First, start with an imposing potters wheel…


…then, slap a lump of clay around a bit…


…then placed firmly on a potter’s wheel…


…add some human “kick power” to get the potter’s wheel turning at a pretty impressive speed…


…and the potter started to form the vessel; take note of the wood in the background that is used for the kilns…


…then more detail are added to the traditionally rather utilitarian shapes and forms and voila, just minutes later a finished pot that would be air-dried for a while before a trip to be baked in a wood-fired kiln.

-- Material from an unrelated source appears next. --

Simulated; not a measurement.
{"formula": "Ba3SrAg", "space_group": "Cm", "property": "electric field gradients and quadrupole couplings", "method": {"name": "r²SCAN", "program": "dft", "known_error": "In our tests on 74 crystals, none a known magnet or with a U, 83 quadrupole couplings lay typically 10% from the measured ones, but small ones can be far off, and in four salts with nearly degenerate d orbitals Fe's Mössbauer splittings were mostly 1.6 to 3 times too large."}, "notes": ["The gradients are those of the magnetic state, whose order, uneven filling of the orbitals or slight distortion can give a site a gradient or an asymmetry that the structure's symmetry forbids. An NQR line leaves out the hyperfine field of that order, which would split it.", "The remaining notes are on the crystal's structure and ground state.", "r²SCAN can give a metal moments that are too large, or that the real one lacks, and can choose the wrong order."], "caution": "Some of these results are doubtful; see the notes after them.", "values": {"sites": null}, "structure": {"cell": {"a": 15.148, "b": 4.666, "c": 15.385, "beta": 110.03}, "sites": [["Ba", "2a", 0, 0, 0], ["Ba", "2a", 0.0167, 0, 0.3778], ["Ba", "2a", 0.2182, 0, 0.8578], ["Ba", "2a", 0.3359, 0, 0.14], ["Ba", "2a", 0.667, 0, 0.2424], ["Ba", "2a", 0.6813, 0, 0.6097], ["Sr", "2a", 0.3478, 0, 0.4776], ["Sr", "2a", 0.4625, 0, 0.7507], ["Ag", "2a", 0.0059, 0, 0.6128], ["Ag", "2a", 0.6686, 0, 0.9998]], "relaxed_in": "r²SCAN", "starting_structure": "a calculated one from the Alexandria database"}, "ground_state": {"method": "r²SCAN", "program": "dft", "energy_above_hull_meV_per_atom": 16, "magnetic_order": "ferromagnetic"}, "notes_on_the_results": {"notes": ["The gradients are for atoms at rest. Vzz is the tensor's principal value of largest size, in 10²¹ V/m², and η its asymmetry. C_Q is the size of eQVzz/h, for ¹³⁷Ba, which has spin 3/2 and Q = +236 mb (Stone, IAEA, INDC(NDS)-0833, 2021). A site's number counts its element's sites in the structure's order. None is given as a value, since a gradient at Ba didn't settle.", "At Ba1, Vzz = +5.37 along c and η = 0.23, so ¹³⁷Ba has C_Q = 30.7 MHz and its NQR line at 15.5 MHz. A coarser mesh of k-points changes it by 15%.", "The gradient at Ba2 didn't settle, since its Vzz of about −1.47 changes by 1.07 on a coarser mesh of k-points.", "At Ba3, Vzz = +3.77 at 47° to its shortest bond (to Ag) and η = 0.34, so ¹³⁷Ba has C_Q = 21.5 MHz and its NQR line at 11.0 MHz. A coarser mesh of k-points changes it by 19%.", "At Ba4, Vzz = +6.57 at 84° to its shortest bond (to Ag) and η = 0.46, so ¹³⁷Ba has C_Q = 37.5 MHz and its NQR line at 19.4 MHz. A coarser mesh of k-points changes it by 6%.", "At Ba5, Vzz = −4.50 at 48° to its shortest bond (to Ag) and η = 0.60, so ¹³⁷Ba has C_Q = 25.7 MHz and its NQR line at 13.6 MHz. A coarser mesh of k-points changes it by 11%.", "At Ba6, Vzz = +7.12 at 87° to its shortest bond (to Ag) and η = 0.35, so ¹³⁷Ba has C_Q = 40.7 MHz and its NQR line at 20.7 MHz. A coarser mesh of k-points changes it by 21%.", "Vzz at other sites: Sr1 +2.78 (with η = 0.85, so of unsure sign), Sr2 +1.39, Ag1 −4.83, Ag2 −5.26. Vzz at Sr2 is unsure, since it changes much with the k-points.", "At another element's site that isn't called unsure, a coarser mesh of k-points may change the gradient by up to a quarter, or by 0.04 × 10²¹ V/m² where it is small."]}, "run_times": {"this_property": ["r²SCAN single point with electric field gradients, with its SCF unconverged (10 atoms, 864 k-points, spin-polarised): 20 min on 16 vCPUs (AMD EPYC).", "r²SCAN single point with electric field gradients, 2 runs (10 atoms, spin-polarised): 19 min (441 k-points) and 2.6 h (864 k-points) on 32 vCPUs (AMD EPYC).", "Together these used 98 vCPU-hours."]}}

The burnay are used as fermentation vats for the famous bagoong or fish pastes from the region and they can also be used to ferment wines and liquors. It amazes me that the pots seem waterproof even though they are unglazed. This particular potter didn’t have the right sized palayoks, so I didn’t buy mine here, but we did have a wonderful time seeing a pot made from scratch…



  1. Maria Clara says:

    Yes, water stays cool in clay earthen container. The container has to be cleaned thoroughly once a week. If no maintenance clean up done the water taste like algae and you see the algae growth at the bottom of the container. Rice cooked in palayok lined with banana leaves is very delectable and aromatic. Pinakbet cooked in palayok with tight fitting lid is delicious. Pinaupong manok (chicken buried in salt) cooked in palayok is unbeatable. Green carabao mangoes ripened in clay earthen containers taste much better than the ones just kept in a bamboo crate.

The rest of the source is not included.